Still skeptical of the claims, I met with the CVM’s Maeda over coffee in Manhattan yesterday, where he was attending a week of events centered around U.S.-Brazilian investment. He told me that he’s still trying to decipher the U.S. regulatory morass, with all its intersecting webs of federal and state agencies, and that he was confused by the fragmented efforts and approaches. “The crypto space is really a big opportunity for us to make things better,” he said.
Brazil’s crypto legislation, should Lula sign the final decree, as expected in June, granting oversight to the central bank, would be far from perfect. It does not address key provisions for exchanges, like the segregation of assets, nor does it settle the debate over which assets are securities. Maeda said that he expects a new bill down the line that would be more focused on the CVM. As Marcos Viriato, CEO of Rio-based crypto infrastructure firm Parfin, told me, the legislation also likely couldn’t prevent the next FTX, although he was doubtful any regulation could.

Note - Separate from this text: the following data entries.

First-principles data

compound, space group, case, theory, remark, result, lab value
Al3Y, Pm-3m, on the lattice of Mg3Y, HSE12, without LO-TO splitting, top optical phonon 176 cm⁻¹, -
D1a WNi₄, -, +1.2% axial strain in the [110] direction, DFT (PBEsol), -, volume 11.3 Å³ per atom, unstrained WNi4 (I4/m): volume = 11.67 Å³/atom (diffraction)
HfZrCGe, P6̄m2, -, DFT (r2SCAN), -, resistivity from phonons at 300 K (in the basal plane) 29.32 μΩ cm; resistivity from phonons at 300 K (along c) 54.73 μΩ cm; electron-phonon coupling constant λ 0.512; electrons' mean free path at 300 K 5.253 nm, -
CuHg₂AlTe₄, I4̄2m, -, DFT (PBEsol), -, shear modulus (Hill average) 18.34 GPa; Young's modulus (Hill average) 48.90 GPa; elastic constant C11 63.85 GPa; elastic constant C12 41.03 GPa; elastic constant C13 41.48 GPa; elastic constant C33 63.76 GPa, -
molybdenum hemicarbide (Mo₂C), R3̄m, -, DFT (PBEsol), -, lowest optical phonon at the zone centre (negative if imaginary) 165.5 cm⁻¹; resistivity from phonons at 300 K (in the basal plane) 11.28 μΩ cm; resistivity from phonons at 300 K (along c) 16.19 μΩ cm; electron-phonon coupling constant λ 0.457; electrons' mean free path at 300 K 6.551 nm, "Mo2C (Pbcn): electron–phonon coupling constant = 0.51 (polycrystal, by McMillan's formula, inverted McMillan formula); Mo2C (hexagonal, P63/mmc): resistivity = 41 μΩ cm (single crystal, along c, approximate, annealed at 2200 C for 4 h); Mo2C (phase not stated): resistivity = 71 μΩ cm"
Hf₂RuCu, Fm3̄m, +0.8% axial strain in the [110] direction, r2SCAN+SOC, -, "density of states within about 0.2 eV of the Fermi level 0.654 states/eV per atom; mean Fermi velocity 3.656 10⁵ m/s; energy relative to the unstrained cell 0.495 meV/atom; uniaxial stress, positive in tension 1.186 GPa", -
RbAgF₂, R3̄m, -, SevenNet-l3i5 (machine-learned potential), without LO-TO splitting, top optical phonon 458 cm⁻¹, -
Rh2PdSi2, P4/mbm, -, DFT (r2SCAN), -, lattice constant a 6.921 Å; lattice constant c 2.787 Å; density 9.163 g/cm³; mean distance to the nearest neighbour 2.474 Å, -
CaYLiS₃, C2/m, -, SevenNet-l3i5 (machine-learned potential), -, shear modulus (Hill average) 30.61 GPa; Young's modulus (Hill average) 78.36 GPa; Poisson's ratio (Hill average) 0.280; longitudinal speed of sound in a polycrystal 5.784 km/s; transverse speed of sound in a polycrystal 3.196 km/s; elastic Debye temperature 381.7 K, -
InAl2, R-3m, -, HSE12s, -, bulk modulus 46 GPa, -
VSnS₂Te₂, P3m1, -, r2SCAN+D3(BJ), -, density 5.474 g/cm³; mean distance to the nearest neighbour 2.642 Å; lattice constant a 3.654 Å; lattice constant c 12.83 Å; mean distance from the V site to its 6 nearest neighbours 2.715 Å, -
RuRhInSn, F4̄3m, -, optB88-vdW, -, calculated band gap 0.00 eV, -
Heusler Co₂MnGa, Fm3̄m, -1% (111) biaxial strain, PET-OMat-S (machine-learned potential), without LO-TO splitting, top optical phonon 273 cm⁻¹, "Co2MnGa (Fm-3m): highest zone-centre phonon = 260 cm⁻¹ (film, room-temperature infrared reflectance and transmittance)"
LiMg, P6̄m2, -, vdW-DF, -, "resistivity times mean free path, ρλ (along c) 12.53 10⁻¹⁶ Ω m²", -
PrAuSn, P6₃mc, -, PET-OMat-S (machine-learned potential), -, energy of formation -0.85 eV per atom, -
normal spinel magnesium aluminum oxide, -, +2% axial strain in the [110] direction, DFT (PBEsol), without LO-TO splitting, top optical phonon 734 cm⁻¹, "unstrained MgAl2O4 (cubic spinel, Fd-3m): highest zone-centre phonon = 782 cm⁻¹ (single crystal, Raman spectroscopy)"
AuIn3As2Te2, P-4m2, -, HSE12, -, calculated smallest direct gap 0.195 eV, -
sodium cyanamide (Na₂CN₂), C2/m, -, r2SCAN0, -, volume 12.6 Å³ per atom, -
ordered AlP₀.₅As₀.₅, R3̄m, +2.4% (0001) biaxial strain, DFT (PBEsol), -, "density of states within about 0.2 eV of the Fermi level 0.341 states/eV per atom; energy relative to the unstrained cell 8.243 meV/atom; mean in-plane stress, positive in tension 3.227 GPa", -
Ag₃PdNi, P2/m, external pressure of 4 GPa, MACE-MPA-0 (machine-learned potential), without LO-TO splitting, top optical phonon 216 cm⁻¹, -
CaAlGa₃, I4̄m2, -, DFT (PBEsol), -, "resistivity times mean free path, ρλ (along c) 37.47 10⁻¹⁶ Ω m²", -
Cs₂NaAsF₆, Fm3̄m, -, HSE06+BSE, -, binding energy of the lowest direct exciton 1.371 eV; energy of the lowest bright exciton 4.665 eV; refractive index at 589 nm with excitons 1.687, -
K₄Be₄AsP₃, Imm2, -, DFT (PBEsol), -, calculated band gap 0.84 eV, -
Sc₂InN₃, Immm, external pressure of 10 GPa, B3PW91, -, calculated band gap 2.55 eV, -
Pt2CdAl, P4/mmm, -, PBEsol+SOC, -, density of states within about 0.2 eV of the Fermi level 0.294 states/eV per atom, -
CaHe2TiF6, Fm-3m, -, DFT (r2SCAN), -, volume 14.0 Å³ per atom, -
α-tungsten diphosphide, -, -, DFT-LDA, -, volume 14.2 Å³ per atom, volume = 14.60 Å³/atom (diffraction)
Hg₂SiGePAs₃, P1, -, hybrid DFT (HSE06), -, calculated band gap 0.44 eV, -
BaZnOPo, P6₃mc, -, PBEsol+U, -, hole mass (harmonic mean over directions) 0.231 m_e, -
Ti2ZrMoC4, Pmmm, -, DFT (r2SCAN), -, calculated band gap 0.00 eV, -
hexagonal GaTe, P63/mmc, +1.8% shear strain between [11-20] and [1-100], rVV10, without LO-TO splitting, top optical phonon 265 cm⁻¹, "GaTe (P63/mmc): highest zone-centre phonon = 287 cm⁻¹ (by Raman spectroscopy, on a film)"
Ag₂CdSiS₃Se, Cm, -, DFT-LDA, -, hole mass (harmonic mean over directions) 0.992 m_e, -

The real question is whether the legislation— and Brazil’s willing regulators—will help the country compete with other aspirational crypto hubs, from Singapore to Dubai. Viriato said Brazil will be hamstrung by the fact that the Brazilian real is not an international currency, but he expressed optimism that it could attract and nurture companies like Parfin that sell their services across the world. Hashdex, for example, has launched its crypto ETPs in Europe after first offering them in Brazil, in stark comparison to its U.S. competitor, Grayscale. At the very least, Brazil is establishing itself as a crypto hotspot in a region already turning to digital assets.
With the U.S. preparing for yet another congressional hearing on digital asset legislation, Brazil’s progress is one more sign that crypto is a global story. “This market makes total sense, so let’s work together and regulate it properly,” Maeda told me. “I think at some point in the future, American regulators will also realize that.”